Chief Justice Dafaalla Al Hajj Yusuf, at a news conference called to discuss a report on Darfur he submitted to the president last month, insisted Sudan was capable of trying the suspects itself. He charged bias was evident in a report by a U.N. commission that has recommended Darfur suspects be brought before the International Criminal Court, the world’s first permanent war crimes tribunal.

Sudan’s vice president had said last week that his government will not send Sudanese citizens or officials suspected of committing war crimes in Darfur to any international court.

After years of tribal clashes over scarce resources in Darfur, conflict erupted in earnest in February 2003 when rebels in the western region took up arms against what they saw as years of state neglect and discrimination against Sudanese of African origin.

The government is accused of responding with a counterinsurgency campaign in which Arab militia known as Janjaweed committed wide-scale abuses against the African population.

Yusuf said his committee had investigated reports of extra-judicial killings in Darfur and “it became clear to us that there was indication that violations took place and, if such is the case, they constitute a violation of…international laws.”

He said the names of suspects had been passed on to another committee recently formed at his recommendation to investigate, interview witnesses and advise whether trials should be held.

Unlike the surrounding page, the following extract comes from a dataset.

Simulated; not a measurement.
{"material": "amorphous La₂O₃", "defect": "Mo in place of La", "method": "These results are calculated by density functional theory, in the hybrid HSE06 unless a key names another functional. The film is modelled by 6 periodic cells, with no surface, which were chosen from 9 for a low energy and a wide gap. First the learned potential PET-MAD-S 1.6 quenched them from the melt at about 400 K/ps, with springs to keep hot anions from pairing. r²SCAN then aged each by keeping whichever of over 100 local disturbances lowered it, and r²SCAN+rVV10 relaxed it to zero stress. Plain r²SCAN then relaxed its atoms once more. Each site is a random La atom of a cell. The film only relaxes about the defect, and isn't melted or annealed with it, so an impurity that was there during growth may be bonded otherwise. Our plane-wave PAW DFT code relaxed each charge at fixed volume and spin, first in r²SCAN (500 eV) from distorted starts and from the neighbouring charges' structures, and then in HSE06 (450 eV) from the best of those, at Γ. Spin–orbit coupling and zero-point motion are left out. Charged cells have Kumagai and Oba's correction, and vertical levels that of Gake et al., both in our own code, with the film's dielectric constants from perturbation theory in r²SCAN, at Γ in one to three of its cells.", "known_error": "In our tests, mostly on vacancies, H and main-group guests in oxides and nitrides, a site's thermodynamic level in HSE06 moved by 0.05 eV in VASP at the same structures (root mean square), by 0.2 in a cell four times as large, and by 0.2 with 60% more starts, which moved a mean of six sites by 0.1. Most hardly moved, and a few by 1 eV or more. Those starts moved HSE06's vertical levels by 0.4 eV, and formation energies in both HSE06 and r²SCAN by 0.2, apart from two sites in Si₃N₄. Where we compared them, HSE06's gaps of such cells lay from about 1.5 eV under measured ones (SiO₂ and AlN) to about 1 over (Nb₂O₅), so whether a level near an edge is in a real film's gap isn't settled.", "check_against_measurements": "In HSE06, eleven vertical levels in amorphous oxides were 0.9 eV from measured absorption, photoemission and detrapping energies (root mean square), which misses our bar of 0.6, though an absorption also has the attraction that these leave out. The error in a change was 1.2 eV, against 2.1 for predicting none. HSE06's thermodynamic levels in two silicate glasses failed against redox potentials in melts: under 80% of pairs were in order, and changes were worse than predicting none. A melt compensates each charge and these cells don't, and the errors follow the defect's charge, by about 1 eV for each unit.", "definitions": "A level is the Fermi level at which two relaxed charges are equal in energy, whatever barrier lies between them. A vertical level keeps the atoms of its first charge, and has no attraction between electron and hole. Each method's edges are its own highest filled and lowest empty levels of the same cell with nothing added. They can be tail states, and they and the film's own traps can lie on the miscoordinated atoms that a fast quench leaves. U is the level at which a charge gains an electron less that at which it loses one. It is given only at sites where every carrier is on or beside the defect, and the spin on the Mo changes in both steps with no bond between anions made or broken, so its mean needn't be the difference of the mean levels. A carrier counts as spread if under about half of it lies in a sphere of 15 atoms' volume. So small a cell can't hold a shallow, hydrogen-like state. A state with no unpaired electron is spin-restricted. Each method has its own state of each charge, which 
0.8333, 0.6667, 0.1805], ["C", 0.8333, 0.1667, 0.1805], ["Si", 1.0, 0.5, 0.2223], ["Si", 0.1667, 0.8333, 0.2223], ["Si", 0.0, 0.0, 0.2223], ["Si", 0.1667, 0.3333, 0.2223], ["Si", 0.3333, 0.6667, 0.2223], ["Si", 0.3333, 0.1667, 0.2223], ["Si", 0.5, 0.5, 0.2223], ["Si", 0.6667, 0.8333, 0.2223], ["Si", 0.5, 1.0, 0.2223], ["Si", 0.6667, 0.3333, 0.2223], ["Si", 0.8333, 0.6667, 0.2223], ["Si", 0.8333, 0.1667, 0.2223], ["C", 0.1667, 0.6667, 0.2362], ["C", 0.3333, 0.0, 0.2362], ["C", 0.1667, 0.1667, 0.2362], ["C", 0.3333, 0.5, 0.2362], ["C", 0.5, 0.8333, 0.2362], ["C", 0.5, 0.3333, 0.2362], ["C", 0.6667, 0.6667, 0.2362], ["C", 0.8333, 0.0, 0.2362], ["C", 0.6667, 0.1667, 0.2362], ["C", 0.8333, 0.5, 0.2362], ["C", 0.0, 0.8333, 0.2362], ["C", 0.0, 0.3333, 0.2362], ["H", 0.1667, 0.6667, 0.2598], ["H", 0.3333, 0.0, 0.2598], ["H", 0.1667, 0.1667, 0.2598], ["H", 0.3333, 0.5, 0.2598], ["H", 0.5, 0.8333, 0.2598], ["H", 0.5, 0.3333, 0.2598], ["H", 0.6667, 0.6667, 0.2598], ["H", 0.8333, 0.0, 0.2598], ["H", 0.6667, 0.1667, 0.2598], ["H", 0.8333, 0.5, 0.2598], ["H", 0.0, 0.8333, 0.2598], ["H", 0.0, 0.3333, 0.2598], ["O", 0.6611, 0.1404, 0.8657], ["Al", 0.5566, 0.045, 0.7103], ["N", 0.2818, 0.0338, 0.8096], ["N", 0.65, 0.8723, 0.6434], ["Al", 0.5609, 0.3638, 0.9385], ["O", 0.0878, 0.8212, 0.7553], ["Al", 0.6593, 0.6542, 0.9406], ["Al", 0.1502, 0.9004, 0.8357], ["Al", 0.9816, 0.6661, 0.6627], ["N", 0.982, 0.4965, 0.6434], ["N", 0.4222, 0.7347, 0.744], ["O", 0.7, 0.833, 0.8135], ["N", 0.8302, 0.6598, 0.6406], ["N", 0.4504, 0.8654, 0.6905], ["Al", 0.8764, 0.264, 0.715], ["Si", 0.4964, 0.5117, 0.8169], ["Al", 0.2268, 0.3997, 0.7167], ["N", 0.1588, 0.3138, 0.8622], ["N", 0.4915, 0.9781, 0.9623], ["Al", 0.3348, 0.1603, 0.8921], ["Si", 0.4011, 0.2075, 0.8205], ["N", 0.6712, 0.5733, 0.8026], ["N", 0.5304, 0.838, 0.8597], ["O", 0.2603, 0.4311, 0.7546], ["Al", 0.3746, 0.4355, 0.6685], ["Si", 0.8448, 0.3381, 0.948], ["Al", 0.0457, 0.6767, 0.78], ["Al", 0.6526, 0.1591, 0.9048], ["Al", 0.3154, 0.6052, 0.7731], ["N", 0.0385, 0.7037, 0.8235], ["N", 0.3286, 0.8035, 0.9126], ["Al", 0.979, 0.4296, 0.7718], ["Al", 0.2578, 0.8569, 0.6768], ["O", 0.4356, 0.6144, 0.8024], ["Al", 0.8295, 0.5623, 0.8234], ["Al", 0.6401, 0.2615, 0.8448], ["N", 0.8274, 0.6632, 0.9601], ["N", 0.6305, 0.3602, 0.7464], ["N", 0.316, 0.1273, 0.9625], ["N", 0.502, 0.1834, 0.6951], ["Si", 0.4667, 0.7223, 0.7087], ["N", 0.796, 0.3582, 0.6942], ["N", 0.909, 0.7258, 0.6971], ["Al", 0.1693, 0.8347, 0.907], ["N", 0.844, 0.1896, 0.962], ["N", 0.7977, 0.8649, 0.8725], ["Al", 0.5243, 0.7936, 0.8217], ["N", 0.9978, 0.6585, 0.9095], ["N", 0.3359, 0.6983, 0.6415], ["O", 0.9842, 0.1316, 0.9067], ["Si", 0.1046, 0.2306, 0.6723], ["Si", 0.7147, 0.5122, 0.7689], ["Al", 0.0495, 0.9681, 0.7583], ["Al", 0.0556, 0.7122, 0.7205], ["O", 0.6824, 0.3331, 0.9639], ["O", 0.2463, 0.8891, 0.8668], ["Si", 0.9778, 0.6646, 0.9474], ["N", 0.3461, 0.5601, 0.6929], ["Si", 0.5001, 0.1724, 0.6563], ["Al", 0.7516, 0.7774, 0.781], ["N", 0.1514, 0.0007, 0.9084], ["Si", 0.1089, 0.5831, 0.8279], ["N", 0.1935, 0.3651, 0.6451], ["Al", 0.2269, 0.2819, 0.7791], ["N", 0.492, 0.5479, 0.8553], ["N", 0.6207, 0.4957, 0.6943], ["N", 0.5354, 0.0487, 0.7513], ["N", 0.7473, 0.0661, 0.7041], ["O", 0.0281, 0.5639, 0.743], ["O", 0.846, 0.2664, 0.7546], ["Al", 0.5734, 0.4432, 0.8725], ["N", 0.0501, 0.3221, 0.6968], ["Si", 0.5299, 0.8905, 0.7626], ["N", 0.9887, 0.0471, 0.659], ["N", 0.13, 0.6725, 0.6873], ["O", 0.0719, 0.2627, 0.7965], ["N", 0.1473, 0.7992, 0.9585], ["Al", 0.2982, 0.141, 0.7139], ["N", 0.4832, 0.1655, 0.9166], ["N", 0.8263, 0.1939, 0.6436], ["N", 0.6531, 0.5027, 0.9093], ["O", 0.0234, 0.0329, 0.9606], ["Al", 0.2026, 0.6277, 0.934], ["O", 0.2167, 0.1447, 0.7523], ["O", 0.0475, 0.9776, 0.8486], ["Al", 0.5096, 0.8308, 0.9362], ["N", 0.1513, 0.5803, 0.7911], ["Si", 0.1361, 0.2941, 0.8996], ["N", 0.7456, 0.4567, 0.8561], ["Al", 0.6665, 0.2358, 0.7682], ["O", 0.1838, 0.3312, 0.9645], ["Al", 0.3585, 0.8116, 0.8731], ["Al", 0.8253, 0.5016, 0.8959], ["Al", 0.6061, 0.7291, 0.8781], ["Al", 0.292, 0.5037, 0.8693], ["Si", 0.4873, 0.8539, 0.6538], ["Al", 0.9862, 0.978, 0.8864], ["Al", 0.7157, 0.0028, 0.8709], ["O", 0.5073, 0.5007, 0.6397], ["Si", 0.4048, 0.0482, 0.9457], ["Al", 0.8041, 0.0287, 0.9399], ["N", 0.6837, 0.8419, 0.9588], ["N", 0.6549, 0.7747, 0.7057], ["Si", 0.6439, 0.3584, 0.7089], ["O", 0.1476, 0.833, 0.6418], ["N", 0.9891, 0.5046, 0.9603], ["O", 0.6997, 0.9116, 0.7588], ["N", 0.9439, 0.9785, 0.7261], ["Al", 0.0115, 0.9295, 0.6924], ["O", 0.2471, 0.6342, 0.8516], ["O", 0.5387, 0.6857, 0.9142], ["Al", 0.8745, 0.9381, 0.8318], ["O", 0.8632, 0.097, 0.8409], ["Si", 0.1763, 0.1153, 0.9399], ["O", 0.3657, 0.1833, 0.6407], ["N", 0.5039, 0.483, 0.9598], ["N", 0.3816, 0.3405, 0.8045], ["N", 0.4537, 0.867, 0.796], ["N", 0.2731, 0.2703, 0.9164], ["O", 0.9368, 0.9095, 0.7912], ["Al", 0.021, 0.2672, 0.8338], ["Al", 0.6693, 0.5157, 0.6555], ["N", 0.2662, 0.2723, 0.693], ["O", 0.9857, 0.4168, 0.8345], ["Si", 0.7713, 0.9391, 0.7242], ["Si", 0.8279, 0.3443, 0.6576], ["N", 0.216, 0.4805, 0.9096], ["N", 0.3474, 0.6479, 0.9599], ["N", 0.5718, 0.2097, 0.806], ["N", 0.4502, 0.2453, 0.8577], ["Si", 0.7346, 0.6659, 0.7116], ["Al", 0.4305, 0.0209, 0.7934], ["Al", 0.3307, 0.4691, 0.9431], ["N", 0.6688, 0.9987, 0.9117], ["Al", 0.7968, 0.0312, 0.664], ["N", 0.8102, 0.3364, 0.9124], ["N", 0.483, 0.0124, 0.6419], ["N", 0.6597, 0.3325, 0.6421], ["Al", 0.1815, 0.5516, 0.6682], ["N", 0.8536, 0.4975, 0.7862], ["N", 0.1973, 0.961, 0.6988], ["N", 0.7457, 0.661, 0.7493]]}, "structure_after_r2scan": {"lattice_angstrom": [[9.228, 5.328, 0.0], [-9.228, 5.328, 0.0], [0.0, 0.0, 45.312]], "sites_fractional": [["Si", 0.9952, 0.5008, 0.6052], ["Si", 0.1622, 0.8347, 0.6061], ["Si", 0.9981, 0.0066, 0.6078], ["Si", 0.1693, 0.3427, 0.6076], ["Si", 0.3306, 0.6737, 0.6047], ["Si", 0.3356, 0.171, 0.6046], ["Si", 0.4981, 0.5051, 0.603], ["Si", 0.6621, 0.8413, 0.6068], ["Si", 0.4959, 0.0057, 0.6034], ["Si", 0.6649, 0.3365, 0.6027], ["Si", 0.8308, 0.6692, 0.6048], ["Si", 0.832, 0.1752, 0.6062], ["C", 0.1615, 0.6687, 0.5912], ["C", 0.3278, 0.0018, 0.5909], ["C", 0.1665, 0.1715, 0.5942], ["C", 0.3319, 0.5051, 0.5913], ["C", 0.4978, 0.8389, 0.5904], ["C", 0.4984, 0.3375, 0.5901], ["C", 0.6646, 0.6735, 0.5916], ["C", 0.8334, 0.006, 0.5933], ["C", 0.665, 0.1699, 0.5903], ["C", 0.8314, 0.5021, 0.5899], ["C", 0.9984, 0.8402, 0.5926], ["C", 0.0011, 0.3368, 0.5917], ["Si", 0.1654, 0.6667, 0.5495], ["Si", 0.3318, 0.9995, 0.5492], ["Si", 0.1658, 0.1668, 0.5501], ["Si", 0.3325, 0.5008, 0.5494], ["Si", 0.4997, 0.834, 0.5491], ["Si", 0.5, 0.3339, 0.5486], ["Si", 0.6662, 0.6682, 0.5496], ["Si", 0.8339, 0.0008, 0.5501], ["Si", 0.6668, 0.1671, 0.5489], ["Si", 0.8331, 0.4999, 0.5489], ["Si", 0.9998, 0.8352, 0.5499], ["Si", 0.0005, 0.3341, 0.5498], ["C", 0.1667, 0.5, 0.5355], ["C", 0.3333, 0.8333, 0.5355], ["C", 0.1667, 1.0, 0.5355], ["C", 0.3333, 0.3333, 0.5355], ["C", 0.5, 0.6667, 0.5355], ["C", 0.5, 0.1667, 0.5355], ["C", 0.6667, 0.5, 0.5355], ["C", 0.8333, 0.8333, 0.5355], ["C", 0.6667, 1.0, 0.5355], ["C", 0.8333, 0.3333, 0.5355], ["C", 0.0, 0.6667, 0.5355], ["C", 0.0, 0.1667, 0.5355], ["Si", 0.1667, 0.5, 0.4937], ["Si", 0.3333, 0.8333, 0.4937], ["Si", 0.1667, 1.0, 0.4937], ["Si", 0.3333, 0.3333, 0.4937], ["Si", 0.5, 0.6667, 0.4937], ["Si", 0.5, 0.1667, 0.4937], ["Si", 0.6667, 0.5, 0.4937], ["Si", 0.8333, 0.8333, 0.4937], ["Si", 0.6667, 1.0, 0.4937], ["Si", 0.8333, 0.3333, 0.4937], ["Si", 0.0, 0.6667, 0.4937], ["Si", 0.0, 0.1667, 0.4937], ["C", 0.1667, 0.6667, 0.4797], ["C", 0.3333, 0.0, 0.4797], ["C", 0.1667, 0.1667, 0.4797], ["C", 0.3333, 0.5, 0.4797], ["C", 0.5, 0.8333, 0.4797], ["C", 0.5, 0.3333, 0.4797], ["C", 0.6667, 0.6667, 0.4797], ["C", 0.8333, 0.0, 0.4797], ["C", 0.6667, 0.1667, 0.4797], ["C", 0.8333, 0.5, 0.4797], ["C", 0.0, 0.8333, 0.4797], ["C", 0.0, 0.3333, 0.4797], ["Si", 0.1667, 0.6667, 0.4381], ["Si", 0.3333, 0.0, 0.4381], ["Si", 0.1667, 0.1667, 0.4381], ["Si", 0.3333, 0.5, 0.4381], ["Si", 0.5, 0.8333, 0.4381], ["Si", 0.5, 0.3333, 0.4381], ["Si", 0.6667, 0.6667, 0.4381], ["Si", 0.8333, 0.0, 0.4381], ["Si", 0.6667, 0.1667, 0.4381], ["Si", 0.8333, 0.5, 0.4381], ["Si", 0.0, 0.8333, 0.4381], ["Si", 0.0, 0.3333, 0.4381], ["C", 1.0, 0.5, 0.4243], ["C", 0.1667, 0.8333, 0.4243], ["C", 0.0, 0.0, 0.4243], ["C", 0.1667, 0.3333, 0.4243], ["C", 0.3333, 0.6667, 0.4243], ["C", 0.3333, 0.1667, 0.4243], ["C", 0.5, 0.5, 0.4243], ["C", 0.6667, 0.8333, 0.4243], ["C", 0.5, 1.0, 0.4243], ["C", 0.6667, 0.3333, 0.4243], ["C", 0.8333, 0.6667, 0.4243], ["C", 0.8333, 0.1667, 0.4243], ["Si", 1.0, 0.5, 0.3825], ["Si", 0.1667, 0.8333, 0.3825], ["Si", 0.0, 0.0, 0.3825], ["Si", 0.1667, 0.3333, 0.3825], ["Si", 0.3333, 0.6667, 0.3825], ["Si", 0.3333, 0.1667, 0.3825], ["Si", 0.5, 0.5, 0.3825], ["Si", 0.6667, 0.8333, 0.3825], ["Si", 0.5, 1.0, 0.3825], ["Si", 0.6667, 0.3333, 0.3825], ["Si", 0.8333, 0.6667, 0.3825], ["Si", 0.8333, 0.1667, 0.3825], ["C", 0.1667, 0.6667, 0.3686], ["C", 0.3333, 0.0, 0.3686], ["C", 0.1667, 0.1667, 0.3686], ["C", 0.3333, 0.5, 0.3686], ["C", 0.5, 0.8333, 0.3686], ["C", 0.5, 0.3333, 0.3686], ["C", 0.6667, 0.6667, 0.3686], ["C", 0.8333, 0.0, 0.3686], ["C", 0.6667, 0.1667, 0.3686], ["C", 0.8333, 0.5, 0.3686], ["C", 0.0, 0.8333, 0.3686], ["C", 0.0, 0.3333, 0.3686], ["H", 0.1667, 0.6667, 0.345], ["H", 0.3333, 0.0, 0.345], ["H", 0.1667, 0.1667, 0.345], ["H", 0.3333, 0.5, 0.345], ["H", 0.5, 0.8333, 0.345], ["H", 0.5, 0.3333, 0.345], ["H", 0.6667, 0.6667, 0.345], ["H", 0.8333, 0.0, 0.345], ["H", 0.6667, 0.1667, 0.345], ["H", 0.8333, 0.5, 0.345], ["H", 0.0, 0.8333, 0.345], ["H", 0.0, 0.3333, 0.345], ["Si", 0.002, 0.4981, 0.0003], ["Si", 0.1646, 0.8217, 0.9978], ["Si", 0.0045, 0.0024, 0.9987], ["Si", 0.1705, 0.3321, 0.0005], ["Si", 0.3406, 0.6624, 0.9985], ["Si", 0.3283, 0.1491, 0.9994], ["Si", 0.4991, 0.4905, 0.9988], ["Si", 0.6733, 0.8323, 0.9981], ["Si", 0.5002, 0.9908, 0.9998], ["Si", 0.6682, 0.3285, 0.0018], ["Si", 0.8303, 0.6638, 0.9989], ["Si", 0.8366, 0.1678, 0.0003], ["C", 0.1706, 0.6618, 0.0133], ["C", 0.332, 0.9889, 0.0138], ["C", 0.1692, 0.1635, 0.0135], ["C", 0.337, 0.4966, 0.0141], ["C", 0.5053, 0.8289, 0.0136], ["C", 0.4976, 0.3233, 0.0128], ["C", 0.6652, 0.6617, 0.013], ["C", 0.8379, 1.0, 0.0128], ["C", 0.6669, 0.1621, 0.0142], ["C", 0.8343, 0.4984, 0.0141], ["C", 0.0011, 0.8323, 0.0119], ["C", 0.0032, 0.3327, 0.0141], ["Si", 0.1678, 0.666, 0.055], ["Si", 0.3326, 0.9974, 0.0552], ["Si", 0.167, 0.1658, 0.0553], ["Si", 0.3344, 0.5001, 0.0553], ["Si", 0.5009, 0.8321, 0.055], ["Si", 0.499, 0.3312, 0.0552], ["Si", 0.6659, 0.6658, 0.0549], ["Si", 0.8342, 0.9999, 0.055], ["Si", 0.6664, 0.1655, 0.0556], ["Si", 0.8336, 0.5001, 0.0556], ["Si", 0.0004, 0.8337, 0.0546], ["Si", 0.0008, 0.3338, 0.0556], ["C", 0.1667, 0.5, 0.0693], ["C", 0.3333, 0.8333, 0.0693], ["C", 0.1667, 1.0, 0.0693], ["C", 0.3333, 0.3333, 0.0693], ["C", 0.5, 0.6667, 0.0693], ["C", 0.5, 0.1667, 0.0693], ["C", 0.6667, 0.5, 0.0693], ["C", 0.8333, 0.8333, 0.0693], ["C", 0.6667, 1.0, 0.0693], ["C", 0.8333, 0.3333, 0.0693], ["C", 0.0, 0.6667, 0.0693], ["C", 0.0, 0.1667, 0.0693], ["Si", 0.1667, 0.5, 0.1111], ["Si", 0.3333, 0.8333, 0.1111], ["Si", 0.1667, 1.0, 0.1111], ["Si", 0.3333, 0.3333, 0.1111], ["Si", 0.5, 0.6667, 0.1111], ["Si", 0.5, 0.1667, 0.1111], ["Si", 0.6667, 0.5, 0.1111], ["Si", 0.8333, 0.8333, 0.1111], ["Si", 0.6667, 1.0, 0.1111], ["Si", 0.8333, 0.3333, 0.1111], ["Si", 0.0, 0.6667, 0.1111], ["Si", 0.0, 0.1667, 0.1111], ["C", 0.1667, 0.6667, 0.1251], ["C", 0.3333, 0.0, 0.1251], ["C", 0.1667, 0.1667, 0.1251], ["C", 0.3333, 0.5, 0.1251], ["C", 0.5, 0.8333, 0.1251], ["C", 0.5, 0.3333, 0.1251], ["C", 0.6667, 0.6667, 0.1251], ["C", 0.8333, 0.0, 0.1251], ["C", 0.6667, 0.1667, 0.1251], ["C", 0.8333, 0.5, 0.1251], ["C", 0.0, 0.8333, 0.1251], ["C", 0.0, 0.3333, 0.1251], ["Si", 0.1667, 0.6667, 0.1667], ["Si", 0.3333, 0.0, 0.1667], ["Si", 0.1667, 0.1667, 0.1667], ["Si", 0.3333, 0.5, 0.1667], ["Si", 0.5, 0.8333, 0.1667], ["Si", 0.5, 0.3333, 0.1667], ["Si", 0.6667, 0.6667, 0.1667], ["Si", 0.8333, 0.0, 0.1667], ["Si", 0.6667, 0.1667, 0.1667], ["Si", 0.8333, 0.5, 0.1667], ["Si", 0.0, 0.8333, 0.1667], ["Si", 0.0, 0.3333, 0.1667], ["C", 1.0, 0.5, 0.1805], ["C", 0.1667, 0.8333, 0.1805], ["C", 0.0, 0.0, 0.1805], ["C", 0.1667, 0.3333, 0.1805], ["C", 0.3333, 0.6667, 0.1805], ["C", 0.3333, 0.1667, 0.1805], ["C", 0.5, 0.5, 0.1805], ["C", 0.6667, 0.8333, 0.1805], ["C", 0.5, 1.0, 0.1805], ["C", 0.6667, 0.3333, 0.1805], ["C", 0.8333, 0.6667, 0.1805], ["C", 0.8333, 0.1667, 0.1805], ["Si", 1.0, 0.5, 0.2223], ["Si", 0.1667, 0.8333, 0.2223], ["Si", 0.0, 0.0, 0.2223], ["Si", 0.1667, 0.3333, 0.2223], ["Si", 0.3333, 0.6667, 0.2223], ["Si", 0.3333, 0.1667, 0.2223], ["Si", 0.5, 0.5, 0.2223], ["Si", 0.6667, 0.8333, 0.2223], ["Si", 0.5, 1.0, 0.2223], ["Si", 0.6667, 0.3333, 0.2223], ["Si", 0.8333, 0.6667, 0.2223], ["Si", 0.8333, 0.1667, 0.2223], ["C", 0.1667, 0.6667, 0.2362], ["C", 0.3333, 0.0, 0.2362], ["C", 0.1667, 0.1667, 0.2362], ["C", 0.3333, 0.5, 0.2362], ["C", 0.5, 0.8333, 0.2362], ["C", 0.5, 0.3333, 0.2362], ["C", 0.6667, 0.6667, 0.2362], ["C", 0.8333, 0.0, 0.2362], ["C", 0.6667, 0.1667, 0.2362], ["C", 0.8333, 0.5, 0.2362], ["C", 0.0, 0.8333, 0.2362], ["C", 0.0, 0.3333, 0.2362], ["H", 0.1667, 0.6667, 0.2598], ["H", 0.3333, 0.0, 0.2598], ["H", 0.1667, 0.1667, 0.2598], ["H", 0.3333, 0.5, 0.2598], ["H", 0.5, 0.8333, 0.2598], ["H", 0.5, 0.3333, 0.2598], ["H", 0.6667, 0.6667, 0.2598], ["H", 0.8333, 0.0, 0.2598], ["H", 0.6667, 0.1667, 0.2598], ["H", 0.8333, 0.5, 0.2598], ["H", 0.0, 0.8333, 0.2598], ["H", 0.0, 0.3333, 0.2598], ["O", 0.653, 0.131, 0.8665], ["Al", 0.5546, 0.0393, 0.7109], ["N", 0.2752, 0.0252, 0.8084], ["N", 0.649, 0.8693, 0.644], ["Al", 0.547, 0.3458, 0.9387], ["O", 0.0741, 0.799, 0.7553], ["Al", 0.6565, 0.6432, 0.9409], ["Al", 0.1384, 0.8916,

He did not name suspects or elaborate on the accusations against them.

Yusuf claimed criminal courts here already had sentenced more than 80 people to death in crimes linked to the unrest in Darfur.

He said his committee also had recommended committees be formed to decide how to compensate victims and how to address the underlying causes of the Darfur conflict – chief among them lack of resources in the region.

In a report last week, the U.N. commission concluded that the Sudanese government and militias carried out mass killing and probably war crimes in Darfur.

The U.N. panel said government leaders did not appear to intend to exterminate an entire group for ethnic, religious or other reasons – the definition of genocide, which the U.S. and others say has occurred in Darfur.

However, the panel did not rule out that a court could eventually find there may have been genocidal acts in Darfur and some individuals may be found guilty of genocidal intent.

Yusuf said there were points of agreement between the U.N. committee and his committee of Sudanese judges and experts who spent two months in Darfur late last year,

“The U.N. commission agreed with us that there was no genocide in Darfur,” he said. “It agreed with us that there were rapes and sexual violence, but they charged that it was systematic and intentional and we say this was not the case.”

Yusuf’s committee issued a summary of its report when it was submitted to the president, but the full report has not yet been made public.